Tim Swift, the newly elected leader of the Labour group on Calderdale Council, said: "I cannot see any grounds for challenging the result - we won convincingly."

But Paul Rogan, chairman of the Bradford and Calderdale branch of the English democrats, said he has alerted his national party officers.

"I hope that they will be able to instigate a petition so that the election can be rerun fairly and

democratically."

Leader of the council Ann McAllister declined to comment saying the matter was "procedural" rather than political.

Mr Mehmood, who is married with five children, was a Labour Party member in the late 1990s but stood for the Conservatives in Mixenden in 2002.

He was the former chief executive of Calderdale Advice Centre in Halifax and runs a grocery shop on Gibbet Street. He is a parent governor at Mount Pellon Junior and Infant School.

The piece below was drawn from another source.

["Si", 0.25, 0.5, 0.1732], ["Si", 0.5, 0.25, 0.1732], ["Si", 0.75, 0.0, 0.1732], ["Si", 0.5, 0.75, 0.1732], ["Si", 0.75, 0.5, 0.1732], ["Si", 0.125, 0.125, 0.1299], ["Si", 0.375, 0.375, 0.1299], ["Si", 0.125, 0.625, 0.1299], ["Si", 0.375, 0.875, 0.1299], ["Si", 0.625, 0.125, 0.1299], ["Si", 0.875, 0.375, 0.1299], ["Si", 0.625, 0.625, 0.1299], ["Si", 0.875, 0.875, 0.1299], ["Si", 0.0031, 0.9976, 0.0867], ["Si", 0.253, 0.2424, 0.0874], ["Si", 0.9963, 0.5093, 0.088], ["Si", 0.2467, 0.7508, 0.0858], ["Si", 0.4957, 0.0038, 0.0828], ["Si", 0.7448, 0.2488, 0.0866], ["Si", 0.5077, 0.4963, 0.0863], ["Si", 0.7433, 0.753, 0.084], ["Si", 0.1303, 0.3814, 0.0519], ["Si", 0.3559, 0.1163, 0.0364], ["Si", 0.119, 0.8724, 0.04], ["Si", 0.383, 0.6275, 0.0468], ["Si", 0.617, 0.361, 0.0394], ["Si", 0.8721, 0.1206, 0.0466], ["Si", 0.6218, 0.8817, 0.0376], ["Si", 0.8734, 0.6283, 0.041], ["Si", 0.994, 0.2658, 0.013], ["Si", 0.2431, 0.9682, 0.9868], ["Si", 0.973, 0.7759, 0.9953], ["Si", 0.2742, 0.4815, 0.0088], ["Si", 0.4557, 0.2646, 0.9937], ["Si", 0.7732, 0.993, 0.996], ["Si", 0.4649, 0.7728, 0.9985], ["Si", 0.7798, 0.4638, 0.0047], ["Ta", 0.9221, 0.4299, 0.5268], ["O", 0.9898, 0.4977, 0.7555], ["Ta", 0.9211, 0.4863, 0.8097], ["O", 0.6269, 0.3037, 0.8066], ["Ta", 0.1301, 0.6204, 0.5198], ["N", 0.1045, 0.8729, 0.7219], ["O", 0.9404, 0.2786, 0.5586], ["Ta", 0.3136, 0.6268, 0.7369], ["O", 0.0074, 0.1524, 0.6523], ["O", 0.5349, 0.0642, 0.776], ["O", 0.0156, 0.8043, 0.649], ["O", 0.7479, 0.7309, 0.9208], ["O", 0.58, 0.1108, 0.8594], ["Ta", 0.0988, 0.1666, 0.9203], ["O", 0.0889, 0.1972, 0.9807], ["Ta", 0.2949, 0.7389, 0.8296], ["Ta", 0.2091, 0.9527, 0.7641], ["O", 0.6715, 0.1629, 0.7071], ["Ta", 0.11, 0.9184, 0.8801], ["O", 0.7551, 0.4701, 0.7928], ["O", 0.0967, 0.0993, 0.5889], ["O", 0.5714, 0.5667, 0.8884], ["O", 0.9712, 0.9653, 0.4774], ["O", 0.638, 0.7924, 0.6129], ["O", 0.4415, 0.7545, 0.857], ["O", 0.7798, 0.5039, 0.5398], ["O", 0.9437, 0.2889, 0.7191], ["O", 0.962, 0.6478, 0.8261], ["O", 0.2654, 0.5935, 0.7969], ["N", 0.7444, 0.5416, 0.627], ["O", 0.0116, 0.4949, 0.9129], ["O", 0.5904, 0.066, 0.6304], ["Ta", 0.9084, 0.1386, 0.5974], ["O", 0.205, 0.857, 0.5983], ["Ta", 0.4971, 0.1028, 0.7161], ["O", 0.876, 0.8863, 0.984], ["N", 0.5526, 0.3412, 0.6284], ["O", 0.2256, 0.7075, 0.4766], ["Ta", 0.3724, 0.1505, 0.5191], ["O", 0.5435, 0.9153, 0.9144], ["Ta", 0.6606, 0.9179, 0.6524], ["N", 0.8808, 0.3704, 0.4621], ["O", 0.8151, 0.2622, 0.637], ["Ta", 0.6895, 0.6354, 0.5818], ["O", 0.8111, 0.7426, 0.5541], ["O", 0.2852, 0.2536, 0.479], ["N", 0.8959, 0.0255, 0.7313], ["O", 0.5381, 0.9425, 0.6968], ["O", 0.1226, 0.1213, 0.4426], ["O", 0.7178, 0.9473, 0.5101], ["O", 0.1928, 0.5256, 0.7144], ["Ta", 0.6437, 0.0948, 0.5218], ["O", 0.4995, 0.0676, 0.5597], ["Ta", 0.7013, 0.3922, 0.6515], ["O", 0.6959, 0.7608, 0.8436], ["O", 0.455, 0.5365, 0.7301], ["N", 0.1735, 0.9924, 0.9361], ["Ta", 0.1231, 0.9444, 0.5581], ["Ta", 0.4811, 0.1942, 0.6107], ["N", 0.3599, 0.3848, 0.9772], ["O", 0.2812, 0.509, 0.9048], ["N", 0.2165, 0.2658, 0.8913], ["O", 0.3008, 0.1951, 0.5944], ["Ta", 0.8483, 0.1537, 0.6963], ["Ta", 0.6404, 0.4495, 0.8513], ["O", 0.9472, 0.2524, 0.9142], ["O", 0.2447, 0.0188, 0.5253], ["O", 0.6308, 0.6283, 0.4451], ["Ta", 0.5867, 0.0825, 0.9195], ["O", 0.4669, 0.4734, 0.4739], ["Ta", 0.8469, 0.3985, 0.9167], ["N", 0.4873, 0.0791, 0.4796], ["Ta", 0.1469, 0.2155, 0.8245], ["Ta", 0.8723, 0.8564, 0.5159], ["O", 0.2984, 0.7271, 0.6848], ["Ta", 0.1932, 0.1634, 0.6419], ["Ta", 0.0957, 0.3783, 0.7262], ["O", 0.2233, 0.0061, 0.6613], ["O", 0.354, 0.8652, 0.9822], ["O", 0.0286, 0.5322, 0.5613], ["N", 0.4625, 0.2909, 0.5456], ["N", 0.0704, 0.0838, 0.8633], ["O", 0.5356, 0.5203, 0.806], ["O", 0.7089, 0.3211, 0.8917], ["N", 0.724, 0.074, 0.954], ["O", 0.1863, 0.7284, 0.882], ["N", 0.4726, 0.2053, 0.9427], ["Ta", 0.8374, 0.7135, 0.8687], ["O", 0.7124, 0.2021, 0.4804], ["O", 0.7486, 0.4952, 0.9552], ["Ta", 0.177, 0.8383, 0.666], ["O", 0.9338, 0.9805, 0.5608], ["O", 0.3226, 0.18, 0.8214], ["O", 0.333, 0.0406, 0.7369], ["O", 0.0321, 0.7281, 0.9503], ["O", 0.7462, 0.1359, 0.5677], ["O", 0.2708, 0.5269, 0.537], ["O", 0.474, 0.2804, 0.7497], ["Ta", 0.4356, 0.4643, 0.5327], ["N", 0.8111, 0.5189, 0.8696], ["O", 0.0532, 0.7898, 0.5312], ["O", 0.3954, 0.1682, 0.6672], ["O", 0.8246, 0.7644, 0.4676], ["O", 0.3747, 0.877, 0.4461], ["N", 0.0331, 0.5319, 0.4812], ["O", 0.3275, 0.7934, 0.7678], ["O", 0.8944, 0.3632, 0.9885], ["O", 0.0139, 0.3445, 0.8289], ["O", 0.1793, 0.3172, 0.771], ["Ta", 0.1378, 0.6002, 0.924], ["O", 0.9517, 0.8486, 0.877], ["Ta", 0.3605, 0.3501, 0.9118], ["Ta", 0.5791, 0.741, 0.901], ["Ta", 0.5767, 0.422, 0.7583], ["O", 0.1878, 0.5724, 0.9799], ["O", 0.7597, 0.8141, 0.6941], ["O", 0.5107, 0.7037, 0.9553], ["O", 0.6824, 0.4304, 0.7106], ["Ta", 0.4965, 0.1864, 0.8146], ["N", 0.537, 0.5736, 0.5604], ["Ta", 0.9109, 0.8928, 0.6925], ["N", 0.8289, 0.0041, 0.6482], ["N", 0.2062, 0.8967, 0.8266], ["O", 0.4731, 0.3471, 0.866], ["O", 0.1749, 0.3041, 0.6766], ["O", 0.1165, 0.0917, 0.7822]]}, "structure_after_r2scan": {"lattice_angstrom": [[10.88, 0.0, 0.0], [0.0, 10.88, 0.0], [0.0, 0.0, 31.414]], "sites_fractional": [["Si", 0.0224, 0.0206, 0.4323], ["Si", 0.2288, 0.2262, 0.4297], ["Si", 0.9779, 0.4773, 0.4333], ["Si", 0.2774, 0.7734, 0.4323], ["Si", 0.4691, 0.9924, 0.4329], ["Si", 0.779, 0.2761, 0.4385], ["Si", 0.5299, 0.5304, 0.4299], ["Si", 0.737, 0.7262, 0.4269], ["Si", 0.1259, 0.3785, 0.3911], ["Si", 0.3709, 0.1251, 0.3861], ["Si", 0.1257, 0.8731, 0.3908], ["Si", 0.3803, 0.6303, 0.3891], ["Si", 0.6317, 0.3738, 0.3928], ["Si", 0.8758, 0.1303, 0.3925], ["Si", 0.6258, 0.8848, 0.3932], ["Si", 0.8766, 0.6163, 0.3867], ["Si", 0.0013, 0.2515, 0.3469], ["Si", 0.2464, 0.9969, 0.345], ["Si", 0.0013, 0.7492, 0.3466], ["Si", 0.2521, 0.5025, 0.3472], ["Si", 0.5033, 0.2526, 0.3472], ["Si", 0.7516, 0.0043, 0.348], ["Si", 0.5047, 0.7569, 0.3466], ["Si", 0.7481, 0.4951, 0.345], ["Si", 0.125, 0.125, 0.303], ["Si", 0.375, 0.375, 0.303], ["Si", 0.125, 0.625, 0.303], ["Si", 0.375, 0.875, 0.303], ["Si", 0.625, 0.125, 0.303], ["Si", 0.875, 0.375, 0.303], ["Si", 0.625, 0.625, 0.303], ["Si", 0.875, 0.875, 0.303], ["Si", 0.0, 0.0, 0.2597], ["Si", 0.25, 0.25, 0.2597], ["Si", 0.0, 0.5, 0.2597], ["Si", 0.25, 0.75, 0.2597], ["Si", 0.5, 0.0, 0.2597], ["Si", 0.75, 0.25, 0.2597], ["Si", 0.5, 0.5, 0.2597], ["Si", 0.75, 0.75, 0.2597], ["Si", 0.125, 0.375, 0.2165], ["Si", 0.375, 0.125, 0.2165], ["Si", 0.125, 0.875, 0.2165], ["Si", 0.375, 0.625, 0.2165], ["Si", 0.625, 0.375, 0.2165], ["Si", 0.875, 0.125, 0.2165], ["Si", 0.625, 0.875, 0.2165], ["Si", 0.875, 0.625, 0.2165], ["Si", 0.0,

A police spokesman said: "A 35-year-old man from the St Johns area of Calderdale has been arrested on suspicion of making a false declaration. He was released on bail pending further inquiries."

A Respect spokesman said: "If the returning officer is correct and the police charge him then that is that, but we impose the strictest possible standards on all our candidates. Respect has led the fight against electoral fraud and malpractice."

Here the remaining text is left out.